Quoted passage
—————

[comp.lang.misc] Unusual instructions and constructions

hrubin@pop.stat.purdue.edu (Herman Rubin) (03/09/91)

There clearly is a major disagreement on what "should" be in an architecture
or language.  One of the arguments given against including assembler code is
that compiler optimization is at least made more difficult, and portability is
lost.

What people like Montgomery, Silverman, and I, as well as many others, have
pointed out is that if the operation is not in the language, the compiler
cannot do a good job of getting the architecture to do it.  Furthermore, 
while one can always simulate what is wanted by a clumsy sequence of operations
in the language, this is at least extremely likely to generate efficient code.

Optimizing compilers "know" about certain means of translating the language
into organized combinations of hardware operations, and have some abilities
to pick efficient ones.  But they cannot include things about which they do
not have any cognizance.

The "solution" I suggest is to allow the programmer, etc., to set up idioms 
in whatever syntax is easiest to use for that programmer, and to provide the
translations into some adequate intermediate language.  There may be, and in
fact should be, alternate translations.  Even the addition of two vectors to
produce a result should have different C code on different machines.

Presumably, those types of expressions which are found useful will eventually
get into the languages.  But the expressions themselves will have considerable
portability, although if the expression is unknown in the target dialect, a
dictionary will have to be provided.

—————

List every person named in the newsgroup post above on unusual instructions and constructions, including its sender.

Data for analysis
—————

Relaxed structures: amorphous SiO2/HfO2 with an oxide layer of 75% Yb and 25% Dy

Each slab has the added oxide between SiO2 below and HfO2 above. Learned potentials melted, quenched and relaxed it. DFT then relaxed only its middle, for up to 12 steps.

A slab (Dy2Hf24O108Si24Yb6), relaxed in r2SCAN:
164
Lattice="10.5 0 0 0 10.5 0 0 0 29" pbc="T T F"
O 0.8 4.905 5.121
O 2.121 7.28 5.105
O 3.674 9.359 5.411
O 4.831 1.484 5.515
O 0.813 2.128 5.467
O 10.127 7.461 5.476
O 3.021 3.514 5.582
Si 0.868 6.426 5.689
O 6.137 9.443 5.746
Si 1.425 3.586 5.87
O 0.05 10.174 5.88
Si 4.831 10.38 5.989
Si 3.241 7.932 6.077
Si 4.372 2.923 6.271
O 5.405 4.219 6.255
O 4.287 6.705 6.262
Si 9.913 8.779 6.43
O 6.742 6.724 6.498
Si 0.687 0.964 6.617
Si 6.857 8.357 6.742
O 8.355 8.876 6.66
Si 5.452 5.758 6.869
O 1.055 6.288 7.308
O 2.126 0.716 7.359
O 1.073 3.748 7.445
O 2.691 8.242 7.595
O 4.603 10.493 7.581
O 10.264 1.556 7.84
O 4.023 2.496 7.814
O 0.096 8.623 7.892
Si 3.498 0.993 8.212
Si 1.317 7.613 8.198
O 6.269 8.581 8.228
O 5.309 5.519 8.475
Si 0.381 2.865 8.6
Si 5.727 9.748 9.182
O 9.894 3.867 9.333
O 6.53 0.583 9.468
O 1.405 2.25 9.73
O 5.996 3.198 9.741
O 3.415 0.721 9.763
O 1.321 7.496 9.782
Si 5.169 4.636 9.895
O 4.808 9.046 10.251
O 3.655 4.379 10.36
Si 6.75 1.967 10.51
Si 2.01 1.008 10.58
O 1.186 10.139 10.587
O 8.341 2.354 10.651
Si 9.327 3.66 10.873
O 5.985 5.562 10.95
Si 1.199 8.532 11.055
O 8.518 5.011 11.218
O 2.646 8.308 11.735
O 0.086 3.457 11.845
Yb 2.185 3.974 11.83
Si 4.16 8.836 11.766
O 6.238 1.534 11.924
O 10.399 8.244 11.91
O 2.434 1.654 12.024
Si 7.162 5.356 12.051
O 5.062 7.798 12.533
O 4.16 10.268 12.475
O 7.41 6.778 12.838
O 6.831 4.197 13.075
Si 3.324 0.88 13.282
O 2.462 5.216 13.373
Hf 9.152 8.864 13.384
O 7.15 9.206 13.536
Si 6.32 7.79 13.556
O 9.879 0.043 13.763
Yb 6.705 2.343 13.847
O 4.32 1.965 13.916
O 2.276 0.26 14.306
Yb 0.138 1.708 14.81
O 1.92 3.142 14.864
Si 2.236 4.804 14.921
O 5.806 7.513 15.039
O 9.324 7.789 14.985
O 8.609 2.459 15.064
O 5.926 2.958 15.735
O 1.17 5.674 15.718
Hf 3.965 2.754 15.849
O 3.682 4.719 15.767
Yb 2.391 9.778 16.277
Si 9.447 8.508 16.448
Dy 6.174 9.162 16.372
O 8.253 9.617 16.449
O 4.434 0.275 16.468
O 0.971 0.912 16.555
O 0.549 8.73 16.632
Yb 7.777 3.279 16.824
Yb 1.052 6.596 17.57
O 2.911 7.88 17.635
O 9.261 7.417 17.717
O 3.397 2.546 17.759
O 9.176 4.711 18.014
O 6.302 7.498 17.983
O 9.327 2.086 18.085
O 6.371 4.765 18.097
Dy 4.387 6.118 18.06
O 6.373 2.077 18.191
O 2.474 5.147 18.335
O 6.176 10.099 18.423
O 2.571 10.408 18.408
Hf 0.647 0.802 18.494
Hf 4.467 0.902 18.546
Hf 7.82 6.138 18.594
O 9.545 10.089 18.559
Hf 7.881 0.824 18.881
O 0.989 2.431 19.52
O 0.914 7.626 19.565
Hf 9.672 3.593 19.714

—————

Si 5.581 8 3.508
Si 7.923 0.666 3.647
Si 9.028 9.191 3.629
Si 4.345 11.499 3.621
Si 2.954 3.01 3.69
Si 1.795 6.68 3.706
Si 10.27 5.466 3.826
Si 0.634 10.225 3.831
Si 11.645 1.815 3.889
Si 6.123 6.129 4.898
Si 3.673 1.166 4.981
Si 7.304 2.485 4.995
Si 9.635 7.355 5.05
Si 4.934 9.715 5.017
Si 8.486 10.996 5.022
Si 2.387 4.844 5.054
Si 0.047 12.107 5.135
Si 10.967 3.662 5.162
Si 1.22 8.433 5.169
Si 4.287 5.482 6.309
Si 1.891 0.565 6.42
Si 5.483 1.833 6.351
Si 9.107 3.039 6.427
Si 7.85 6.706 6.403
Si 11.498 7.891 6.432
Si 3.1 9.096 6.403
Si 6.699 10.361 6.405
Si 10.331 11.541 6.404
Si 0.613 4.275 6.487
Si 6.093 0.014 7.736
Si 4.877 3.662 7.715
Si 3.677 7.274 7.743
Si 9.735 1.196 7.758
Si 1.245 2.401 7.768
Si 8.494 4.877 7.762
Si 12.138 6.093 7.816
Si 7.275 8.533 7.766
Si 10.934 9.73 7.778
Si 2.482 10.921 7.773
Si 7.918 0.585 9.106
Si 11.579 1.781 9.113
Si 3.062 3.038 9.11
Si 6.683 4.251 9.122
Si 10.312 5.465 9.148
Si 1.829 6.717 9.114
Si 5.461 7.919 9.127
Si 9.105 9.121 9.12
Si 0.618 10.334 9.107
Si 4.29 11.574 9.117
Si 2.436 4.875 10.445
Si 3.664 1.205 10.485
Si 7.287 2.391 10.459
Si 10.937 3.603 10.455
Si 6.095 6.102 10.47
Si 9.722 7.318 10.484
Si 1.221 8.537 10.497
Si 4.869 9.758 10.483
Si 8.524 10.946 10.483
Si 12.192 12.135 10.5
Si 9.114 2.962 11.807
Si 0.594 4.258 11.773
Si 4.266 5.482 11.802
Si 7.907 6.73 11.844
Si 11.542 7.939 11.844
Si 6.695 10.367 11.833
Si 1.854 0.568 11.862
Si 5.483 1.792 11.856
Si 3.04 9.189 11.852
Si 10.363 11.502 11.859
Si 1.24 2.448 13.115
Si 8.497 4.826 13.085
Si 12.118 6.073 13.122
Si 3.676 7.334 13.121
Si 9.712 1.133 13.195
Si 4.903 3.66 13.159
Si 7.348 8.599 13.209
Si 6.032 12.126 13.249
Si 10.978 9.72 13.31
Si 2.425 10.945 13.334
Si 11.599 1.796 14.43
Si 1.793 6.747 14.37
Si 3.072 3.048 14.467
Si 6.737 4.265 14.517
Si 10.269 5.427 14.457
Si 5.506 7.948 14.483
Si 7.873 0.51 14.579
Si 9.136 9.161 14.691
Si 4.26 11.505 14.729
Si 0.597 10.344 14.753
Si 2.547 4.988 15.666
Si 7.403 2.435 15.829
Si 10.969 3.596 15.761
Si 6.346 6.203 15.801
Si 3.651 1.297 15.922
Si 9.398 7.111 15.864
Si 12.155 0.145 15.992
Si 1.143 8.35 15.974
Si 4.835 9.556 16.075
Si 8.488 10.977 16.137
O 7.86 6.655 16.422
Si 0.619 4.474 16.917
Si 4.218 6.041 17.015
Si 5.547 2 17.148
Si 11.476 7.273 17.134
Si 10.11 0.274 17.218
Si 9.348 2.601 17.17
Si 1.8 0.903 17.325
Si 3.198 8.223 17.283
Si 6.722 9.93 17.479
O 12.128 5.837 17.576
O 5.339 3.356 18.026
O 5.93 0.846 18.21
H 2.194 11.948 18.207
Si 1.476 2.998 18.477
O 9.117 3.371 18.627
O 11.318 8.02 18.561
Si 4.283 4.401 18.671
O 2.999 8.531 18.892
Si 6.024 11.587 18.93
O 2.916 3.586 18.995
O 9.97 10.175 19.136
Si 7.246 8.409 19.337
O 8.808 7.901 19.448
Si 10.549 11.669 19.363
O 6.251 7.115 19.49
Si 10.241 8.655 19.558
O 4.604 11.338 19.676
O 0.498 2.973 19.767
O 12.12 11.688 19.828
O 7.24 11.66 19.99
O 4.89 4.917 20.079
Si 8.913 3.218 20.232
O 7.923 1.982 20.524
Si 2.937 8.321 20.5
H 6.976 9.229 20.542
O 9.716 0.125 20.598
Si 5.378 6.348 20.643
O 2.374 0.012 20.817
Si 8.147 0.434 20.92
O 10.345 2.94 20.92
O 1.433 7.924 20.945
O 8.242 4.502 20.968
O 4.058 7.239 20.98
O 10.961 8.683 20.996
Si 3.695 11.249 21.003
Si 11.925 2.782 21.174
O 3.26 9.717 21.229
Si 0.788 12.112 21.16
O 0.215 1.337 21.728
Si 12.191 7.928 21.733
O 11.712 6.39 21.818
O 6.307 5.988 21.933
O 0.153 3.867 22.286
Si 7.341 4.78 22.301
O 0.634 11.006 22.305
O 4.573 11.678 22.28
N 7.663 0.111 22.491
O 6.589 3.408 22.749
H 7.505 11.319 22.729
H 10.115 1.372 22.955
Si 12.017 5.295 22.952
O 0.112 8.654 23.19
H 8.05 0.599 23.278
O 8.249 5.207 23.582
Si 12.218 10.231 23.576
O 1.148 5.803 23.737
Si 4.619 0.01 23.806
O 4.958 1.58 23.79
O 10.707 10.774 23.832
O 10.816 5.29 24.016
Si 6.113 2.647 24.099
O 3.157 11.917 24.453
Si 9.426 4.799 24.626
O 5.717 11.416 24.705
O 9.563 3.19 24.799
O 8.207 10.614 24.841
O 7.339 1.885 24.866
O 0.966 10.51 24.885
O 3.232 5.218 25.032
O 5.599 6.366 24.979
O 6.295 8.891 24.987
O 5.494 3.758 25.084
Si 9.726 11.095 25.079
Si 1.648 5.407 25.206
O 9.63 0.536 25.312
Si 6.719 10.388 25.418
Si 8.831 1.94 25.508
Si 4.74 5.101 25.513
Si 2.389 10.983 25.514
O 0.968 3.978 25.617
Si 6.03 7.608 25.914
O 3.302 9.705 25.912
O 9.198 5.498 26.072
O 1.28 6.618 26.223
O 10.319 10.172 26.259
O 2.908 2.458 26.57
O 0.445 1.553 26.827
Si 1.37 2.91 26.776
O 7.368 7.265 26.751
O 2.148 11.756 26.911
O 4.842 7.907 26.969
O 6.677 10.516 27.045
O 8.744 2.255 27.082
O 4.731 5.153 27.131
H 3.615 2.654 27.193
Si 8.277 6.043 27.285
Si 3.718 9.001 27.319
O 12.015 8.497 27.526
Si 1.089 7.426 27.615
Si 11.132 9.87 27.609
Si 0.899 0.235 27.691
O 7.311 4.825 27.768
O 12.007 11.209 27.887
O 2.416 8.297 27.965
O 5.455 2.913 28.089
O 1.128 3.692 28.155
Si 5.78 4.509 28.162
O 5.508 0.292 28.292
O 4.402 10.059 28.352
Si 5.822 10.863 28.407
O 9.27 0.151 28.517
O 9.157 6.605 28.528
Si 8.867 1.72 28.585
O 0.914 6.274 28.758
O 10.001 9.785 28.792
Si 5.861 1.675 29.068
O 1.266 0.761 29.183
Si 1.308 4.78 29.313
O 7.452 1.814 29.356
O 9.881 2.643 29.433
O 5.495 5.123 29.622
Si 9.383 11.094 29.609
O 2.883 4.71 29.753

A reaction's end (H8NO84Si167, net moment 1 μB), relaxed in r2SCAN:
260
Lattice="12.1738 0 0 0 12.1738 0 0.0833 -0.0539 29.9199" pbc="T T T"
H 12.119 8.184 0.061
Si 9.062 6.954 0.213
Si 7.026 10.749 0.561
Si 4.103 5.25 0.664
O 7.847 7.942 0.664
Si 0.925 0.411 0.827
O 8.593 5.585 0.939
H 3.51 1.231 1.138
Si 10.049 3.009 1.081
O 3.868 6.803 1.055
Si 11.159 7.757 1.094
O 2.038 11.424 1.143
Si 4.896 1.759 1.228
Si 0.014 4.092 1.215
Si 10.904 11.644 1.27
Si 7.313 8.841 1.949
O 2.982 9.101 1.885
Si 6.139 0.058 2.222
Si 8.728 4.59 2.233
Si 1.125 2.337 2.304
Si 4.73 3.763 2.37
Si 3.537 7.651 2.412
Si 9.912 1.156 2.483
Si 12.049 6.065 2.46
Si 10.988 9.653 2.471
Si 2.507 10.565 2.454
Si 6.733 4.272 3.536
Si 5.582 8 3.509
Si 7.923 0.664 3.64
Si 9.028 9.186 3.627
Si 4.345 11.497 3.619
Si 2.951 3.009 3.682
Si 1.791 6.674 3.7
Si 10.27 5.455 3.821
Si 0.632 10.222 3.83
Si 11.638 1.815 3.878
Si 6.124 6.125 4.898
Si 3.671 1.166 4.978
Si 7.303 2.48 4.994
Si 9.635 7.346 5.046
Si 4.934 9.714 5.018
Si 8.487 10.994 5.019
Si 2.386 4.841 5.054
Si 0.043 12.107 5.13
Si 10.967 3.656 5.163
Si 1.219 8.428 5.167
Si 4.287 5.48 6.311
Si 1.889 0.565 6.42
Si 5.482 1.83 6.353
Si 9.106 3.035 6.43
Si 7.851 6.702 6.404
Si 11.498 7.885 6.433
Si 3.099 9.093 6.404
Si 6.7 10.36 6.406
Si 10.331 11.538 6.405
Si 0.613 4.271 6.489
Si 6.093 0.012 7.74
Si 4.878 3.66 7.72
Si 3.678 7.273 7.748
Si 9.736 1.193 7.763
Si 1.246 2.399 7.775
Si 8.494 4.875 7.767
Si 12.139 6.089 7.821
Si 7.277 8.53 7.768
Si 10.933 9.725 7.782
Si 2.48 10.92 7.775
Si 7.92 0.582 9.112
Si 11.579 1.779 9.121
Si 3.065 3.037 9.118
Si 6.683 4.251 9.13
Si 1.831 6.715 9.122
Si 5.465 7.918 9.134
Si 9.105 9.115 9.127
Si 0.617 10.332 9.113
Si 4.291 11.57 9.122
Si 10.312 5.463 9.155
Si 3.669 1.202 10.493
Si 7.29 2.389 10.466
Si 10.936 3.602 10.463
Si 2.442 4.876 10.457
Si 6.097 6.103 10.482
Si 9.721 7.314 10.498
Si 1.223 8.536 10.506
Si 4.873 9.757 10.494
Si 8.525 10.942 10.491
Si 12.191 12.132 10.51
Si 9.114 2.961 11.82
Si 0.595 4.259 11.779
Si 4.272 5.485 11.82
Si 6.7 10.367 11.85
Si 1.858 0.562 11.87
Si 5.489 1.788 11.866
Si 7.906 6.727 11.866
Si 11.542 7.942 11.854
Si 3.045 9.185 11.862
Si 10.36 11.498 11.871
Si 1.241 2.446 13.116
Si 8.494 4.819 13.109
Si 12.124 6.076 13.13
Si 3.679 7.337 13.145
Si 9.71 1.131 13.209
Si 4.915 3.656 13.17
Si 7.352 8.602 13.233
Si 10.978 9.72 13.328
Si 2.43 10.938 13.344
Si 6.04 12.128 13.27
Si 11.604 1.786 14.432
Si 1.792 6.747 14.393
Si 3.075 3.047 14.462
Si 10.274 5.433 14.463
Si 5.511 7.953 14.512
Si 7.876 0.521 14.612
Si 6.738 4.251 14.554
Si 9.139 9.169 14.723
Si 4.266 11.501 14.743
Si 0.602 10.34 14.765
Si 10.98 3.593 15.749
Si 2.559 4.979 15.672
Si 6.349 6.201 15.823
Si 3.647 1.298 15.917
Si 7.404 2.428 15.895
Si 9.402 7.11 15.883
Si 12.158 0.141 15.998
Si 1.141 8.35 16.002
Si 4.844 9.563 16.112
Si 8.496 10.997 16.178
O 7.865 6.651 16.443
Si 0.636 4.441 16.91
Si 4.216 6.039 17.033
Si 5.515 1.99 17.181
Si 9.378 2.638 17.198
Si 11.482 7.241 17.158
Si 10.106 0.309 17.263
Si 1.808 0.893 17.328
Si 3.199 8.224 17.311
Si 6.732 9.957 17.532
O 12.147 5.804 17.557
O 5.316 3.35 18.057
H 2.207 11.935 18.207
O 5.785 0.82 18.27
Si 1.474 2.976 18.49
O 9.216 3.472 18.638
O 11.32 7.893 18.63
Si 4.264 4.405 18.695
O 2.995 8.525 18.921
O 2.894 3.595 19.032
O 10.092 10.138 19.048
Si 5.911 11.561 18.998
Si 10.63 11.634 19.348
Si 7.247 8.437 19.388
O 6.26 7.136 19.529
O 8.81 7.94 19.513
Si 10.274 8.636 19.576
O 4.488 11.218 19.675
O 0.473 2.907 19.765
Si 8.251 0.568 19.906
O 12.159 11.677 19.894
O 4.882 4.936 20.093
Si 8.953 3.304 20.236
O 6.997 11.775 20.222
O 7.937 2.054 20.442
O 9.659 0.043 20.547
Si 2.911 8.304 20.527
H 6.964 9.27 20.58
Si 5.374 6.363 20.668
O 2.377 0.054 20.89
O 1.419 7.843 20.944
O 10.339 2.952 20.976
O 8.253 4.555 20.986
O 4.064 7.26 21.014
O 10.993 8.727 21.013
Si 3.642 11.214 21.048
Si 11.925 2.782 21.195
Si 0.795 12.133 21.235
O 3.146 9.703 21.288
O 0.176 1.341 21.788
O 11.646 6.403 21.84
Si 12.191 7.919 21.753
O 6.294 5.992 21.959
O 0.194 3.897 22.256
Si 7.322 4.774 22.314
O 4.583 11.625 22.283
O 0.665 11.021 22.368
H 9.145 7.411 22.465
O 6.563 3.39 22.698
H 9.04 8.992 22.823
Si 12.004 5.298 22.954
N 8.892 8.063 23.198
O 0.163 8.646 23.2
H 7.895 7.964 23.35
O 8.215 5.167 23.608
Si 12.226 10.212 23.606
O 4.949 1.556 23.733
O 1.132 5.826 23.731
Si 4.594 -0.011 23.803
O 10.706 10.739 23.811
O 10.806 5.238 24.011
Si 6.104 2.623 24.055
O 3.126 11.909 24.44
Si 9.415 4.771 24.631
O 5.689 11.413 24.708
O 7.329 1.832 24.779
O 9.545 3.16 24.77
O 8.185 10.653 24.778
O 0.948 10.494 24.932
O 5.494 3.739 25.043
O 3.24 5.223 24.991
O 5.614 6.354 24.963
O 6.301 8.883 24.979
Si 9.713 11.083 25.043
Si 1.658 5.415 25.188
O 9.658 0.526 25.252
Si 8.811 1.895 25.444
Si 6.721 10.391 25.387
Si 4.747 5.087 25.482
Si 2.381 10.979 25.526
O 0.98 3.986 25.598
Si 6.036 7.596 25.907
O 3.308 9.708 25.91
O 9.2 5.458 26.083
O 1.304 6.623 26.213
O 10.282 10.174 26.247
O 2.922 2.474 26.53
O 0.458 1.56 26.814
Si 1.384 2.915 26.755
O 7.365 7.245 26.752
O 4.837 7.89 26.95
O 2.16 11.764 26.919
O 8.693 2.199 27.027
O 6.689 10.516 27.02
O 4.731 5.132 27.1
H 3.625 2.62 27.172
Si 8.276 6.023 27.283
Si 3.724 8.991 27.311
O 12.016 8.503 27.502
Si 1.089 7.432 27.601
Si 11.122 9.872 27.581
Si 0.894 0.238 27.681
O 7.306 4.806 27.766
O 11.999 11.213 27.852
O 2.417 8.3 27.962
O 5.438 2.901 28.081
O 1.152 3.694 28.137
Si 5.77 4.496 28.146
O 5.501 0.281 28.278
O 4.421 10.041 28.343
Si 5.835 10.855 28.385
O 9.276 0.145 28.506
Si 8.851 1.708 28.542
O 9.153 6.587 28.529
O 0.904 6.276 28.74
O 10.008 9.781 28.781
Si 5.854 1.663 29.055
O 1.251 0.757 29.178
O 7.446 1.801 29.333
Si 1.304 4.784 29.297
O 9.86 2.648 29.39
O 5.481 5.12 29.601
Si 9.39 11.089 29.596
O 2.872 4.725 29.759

—————

Answer for the task
Herman Rubin, Montgomery, Silverman